Clients engage tax advisers for different reasons. Some, fewer than you might imagine, want to find out how to pay as little tax as possible; some for advice on what to do in specific circumstances, such as a divorce or company sale. But the vast majority simply want somebody who can guide them through the complexities of the system and keep them out of trouble with HMRC.
But they all have one thing in common. They pay an adviser to act on their behalf. They don’t expect that their adviser will be acting on behalf of HMRC. Yet advisers are now going to be required by law to inform their clients, by individual letter or email, about the dangers of not declaring offshore income or gains using wording specified by HMRC. I can well imagine that some clients will be indignant that their adviser has spent time and money passing on what will be seen as HMRC propaganda.
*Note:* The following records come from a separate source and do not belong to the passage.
Calculated properties

Task: estimate the optB88-vdW//rev-vdW-DF2 result for breakdown of SiF3CH3 already adsorbed on ruthenium (0001) into CH3* and SiF3* (remark: not checked against measurements).
Answer: ΔrE for separately adsorbed species -0.61 eV

Q: What does rev-vdW-DF2 give for the reaction cyclo[CCH(O)CHCHCHCH]* → cyclo[CCH(O)CCHCHCH]* + H* on Mo(111) (remark: not checked against measurements)?
A: The ΔrE for separately adsorbed species is -0.14 eV.

Task: estimate the rev-vdW-DF2 result for the reaction H2* → 2 H* on Ir(111) (remark: not checked against measurements).
Answer: ΔrE for separately adsorbed species -0.96 eV

Q: What does rev-vdW-DF2 give for the dissociation of adsorbed CHNH2 into adsorbed CNH2 and H on Rh(111) (remark: not checked against measurements)?
A: The ΔrE for separately adsorbed species is -0.47 eV.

Now I am not saying that the role of the adviser is to be antagonistic to HMRC. Far from it. In most cases it will be in the client’s interest for the adviser to work cooperatively with HMRC to resolve problems. Similarly I have no problem in warning clients about the importance of ensuring that all income and gains are reported. Indeed I would be derelict in my duty if I did not do so. But there is a world of difference between that and me being forced to pass on messages from HMRC. If HMRC want particular messages to be conveyed to taxpayers then they should do it directly.
You may think I am making a fuss about this – after all what is wrong with reinforcing the message about the need to declare offshore income? But where does it stop? Agents are not creatures of the state: neither are they neutral intermediaries between the client and HMRC. The role of the agent is to act in the best interest of his or her client. He who pays the piper calls the tune.